Of course, the totals are displayed at the bottom. Just to let you know, since 1990, February has been the most productive month of the winter for snowfall in Lexington. Yes, despite less number of days than January and including no measurable snowfall for the 20th of February, the month beat out January in total snowfall during this period.

As a side note, if you look at the date of February 10, you will note that there have been 8 instances of measurable snow for that date, the most of any day for the month of February. And you know what? We may add to that, since snow showers are expected to occur over the next few days, including the 10th.

In future posts when nothing is going on, I'll display more spreadsheet views of the other winter months of December and January. Actually, I'm just about done with February, so that one will be available this week. But, the spreadsheet view you see above is what will be displayed during that post.

For the next few days, regionally, we will be dealing with off and on snow showers and squalls.

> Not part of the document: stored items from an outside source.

{"compound": "TaTi13N9", "space_group": "Fm-3m", "method": "ML-PBEsol+SOC", "electrical resistivity at 300 K [uOhm cm]": 53}
{"compound": "cubic AgMg₃S₄", "space_group": "Pm-3m", "method": "ML-r2SCAN meta-GGA", "electrical resistivity at 300 K [uOhm cm]": 31.9}
{"compound": "KCu2Te2", "space_group": "I4/mmm", "method": "ML-r2SCAN meta-GGA", "electrical resistivity at 300 K [uOhm cm]": 36.3}
{"compound": "SrCa2Ag15", "space_group": "P4/m", "method": "ML-DFT (PBEsol)", "electrical resistivity at 300 K [uOhm cm]": 7.7}
{"compound": "monoclinic Li₃Sn", "space_group": "Cm", "method": "ML-PBEsol+SOC", "electrical resistivity at 300 K [uOhm cm]": 33.8}
{"compound": "monoclinic Y₄NiPd₃", "space_group": "Pm", "method": "ML-DFT (PBEsol)", "electrical resistivity at 300 K [uOhm cm]": 26.2}
{"compound": "hexagonal Mn₃Bi₂Sb", "space_group": "P6₃/mmc", "method": "ML-r2SCAN meta-GGA", "electrical resistivity at 300 K [uOhm cm]": 38.4}
{"compound": "orthorhombic Y₄Al₃Si", "space_group": "Imm2", "method": "ML-r2SCAN meta-GGA", "electrical resistivity at 300 K [uOhm cm]": 62}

Predictions of a model fitted to DFT for known or invented materials (not calculations)

ML-r2SCAN+rVV10 and r2SCAN predicts that cesium lutetium oxide (CsLuO2) [R-3m] has an IR intensity of the most intense mode of 2044 km/mol. ML-r2SCAN gives Hf3N2O3 [Cmc21] a maximum longitudinal piezoelectric voltage coefficient of 10 mV m/N. ML-r2SCAN predicts that Sr2AuSi2 [C2/m] has a minimum unscreened ħω_p over polarizations of 1.52 eV. ML-r2SCAN predicts that zinc gallium oxide (ZnGa4O7) [Pmn21] has an electron polaron binding energy of 97 meV.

Properties predicted by machine learning for known or invented materials (not simulated directly).

Formula & Space group & Method & Mean electron mass [m_e] \\
\hline
K2SrSnO4 & I-42m & ML-r2SCAN+rVV10 & 0.45 \\
NaC3O3 & C2/m & ML-r²SCAN & 2.66 \\
Ce2Zr7H3N11 & P-62m & ML-r²SCAN & 3.7 \\
CsCu2F5 & C2/c & ML-r²SCAN & 9.3 \\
Machine-learning estimates

We ran ML-r²SCAN with HSE06 band edges on the Nb₃Se₄/β-Ga₂O₃ (100) contact (remark: this method failed a lab check) and found that its electron barrier is 0.60 eV.
When 1L-BiOCl contacted by CoSi₂ (110) is calculated with ML-r²SCAN+rVV10, the unrelaxed work of separation is 0.27 J/m².
We ran ML-r2SCAN on La₂OSeCl₂ (P6₃/m) and found that its mean electron effective mass is 1.80 m_e.
We ran ML-r²SCAN with HSE06 band edges on Mg on In's site in InAl3As4 (P-43m) (remark: further charges may be stable) and found that its transition level above valence band (0/-1) is 0.08 eV.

ML estimates for materials that may not exist.

crystal & space group & system & theory & remark & result \\
\hline
cubic BaO(100) on top of cubic MgSe(100) & - & - & ML-r²SCAN+rVV10 & this method failed a lab check & interfacial work of separation 0.78 J m-2 \\
Hf2GeO6 & P-31c & (0001) surface, from the bulk band edges & ML-r²SCAN & - & VBM depth below vacuum 8.03 eV \\
GaVO$_{4}$ & P3$_{1}$21 & - & ML-r²SCAN & - & static relative permittivity 6.34 \\
Al$_{4}$TiO$_{8}$ & C2/m & vanadium on the Ti site & ML-HSE & further charges may be stable & ε(-/0) − E$_{v}$ 2.93 eV \\
CsTlSb2Se4 & P21212 & - & ML-HSE & - & estimated band gap 1.73 eV \\
amorphous Ba57Co43 oxynitride with 22% N & - & - & ML-r²SCAN+rVV10 & a learned potential made the glass & energy of formation ΔE$_{f}$ -2.00 eV per atom \\
Sb$_{2}$W$_{3}$Se$_{5}$S$_{3}$O & C2/c & - & ML-r²SCAN and r²SCAN+rVV10 & - & static relative permittivity 16.6 \\
Zr8Sc4RuRh3 & Cmcm & - & ML-r²SCAN & - & formation energy from the elements -0.44 eV per atom \\
C$_{4}$H$_{6}$N$_{2}$O$_{6}$ & P$\bar{1}$ & - & ML-r²SCAN+rVV10 & - & formation energy from the elements -0.71 eV per atom \\
Au(111)/1L-arsenene contact & - & - & ML-r²SCAN+rVV10 with HSE06 band edges & this method failed a lab check & n-SBH 0.71 eV \\
CuMg2GaSe4 & I-42m & Cu vacancy, in the growth that favours it most & ML-r²SCAN with HSE06 band edges & further charges may be stable & defect formation energy at mid-gap 0.07 eV \\
Tl$_{2}$V$_{3}$FeO$_{10}$ & Fd$\bar{3}$m & - & ML-r²SCAN & - & bulk elastic modulus 81 GPa \\
melt-quenched amorphous Hf$_{28}$Ba$_{5.4}$Al$_{5}$O$_{47.5}$N$_{14.2}$ & - & - & ML-r²SCAN+rVV10 & a learned potential made the glass & energy of formation ΔE$_{f}$ -3.13 eV per atom \\
Mg$_{2}$Ti$_{5}$Ga$_{5}$Cu$_{8}$Sn$_{4}$ & R3m & - & ML-r²SCAN & - & bulk elastic modulus 110 GPa \\
La$_{2}$ScLuO & P222$_{1}$ & - & ML-r²SCAN & - & bulk elastic modulus 55 GPa \\
CsRb14Sn7F45 & P42/n & - & ML-r²SCAN & - & estimated band gap 5.81 eV \\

We call them snow showers because of the convective nature of the type of snow. Lots of instability between the surface and the air above will promote and foster bursts of, at times, heavy snow and wind with some of the stronger bands or squalls.

For the most part, the major arteries of our highway systems in Kentucky should be able to handle the light to moderate bands that occur during the daytime, but if these squalls are still kicking up a fuss during the nighttime hours, travel will become more negatively impacted.

In addition, the heavier squalls with strong winds at times, will reduce visibility suddenly. Drivers will likely be slowing down dramatically at times. So, do not think that since the weather is not bad where you are currently driving is going to be that way for the rest of your travel. A distance of a few miles or less will have no snow at times to intense, near white-out conditions at other times. And if you are just plowing along at normal highway speed when you come upon drivers that have had to slow down, well, you know what can happen. Don't be that driver. Use common sense and plan ahead for travel issues. You are not the only driver on the road. I know, that's hard to believe, isn't it? I have to tell myself that all of the time. So, be careful out there.

MS











Saturday, February 6, 2016

AO Negative to Positive Alert

Ok, what a strange sounding title for a post. However, one of the patterns I have noticed is when the Arctic Oscillation is in a significantly negative mode (-3 to -5) but trending positively toward neutral, milder air is attempting to return to our region after a stout cold blast.

Often associated with milder air will be a storm system that gathers moisture from the Gulf. As long as the track of the low pressure area does not take a route to the Great Lakes, which should not happen in this case but is still possible, some type of significant wintry weather will occur in our region.

However, I really would not say that this storm system, if it can develop, will be as memorable as the January Jukebox when everyone was doing snow dances to the sound of snowflakes piling up in their neighborhoods.

Look, this storm system has not developed yet, but the AO will be trending toward neutral at about the same time the models are developing a potential winter storm. But, the other teleconnections that I like to use are pretty much out to lunch or are on vacation.

The NAO, EPO, and PNA will all be positive. Therefore, if it does snow, look for a heavy perhaps wet snow, good-packing unlike last month's snowfall for many that was more dry and powdery.

Since snow ratios will be lower in number due to the high water content, I would expect lesser accumulations as the snow will pack down an already existing base.

IF this storm system develops and will produce snow for our region, which could happen in the vicinity of February 14.

At this time, it would be impossible to peg amounts. I am just letting you know that this storm system does have a teleconnection that favors a winter storm for someone, hopefully our region if of course you're a snow lover like me.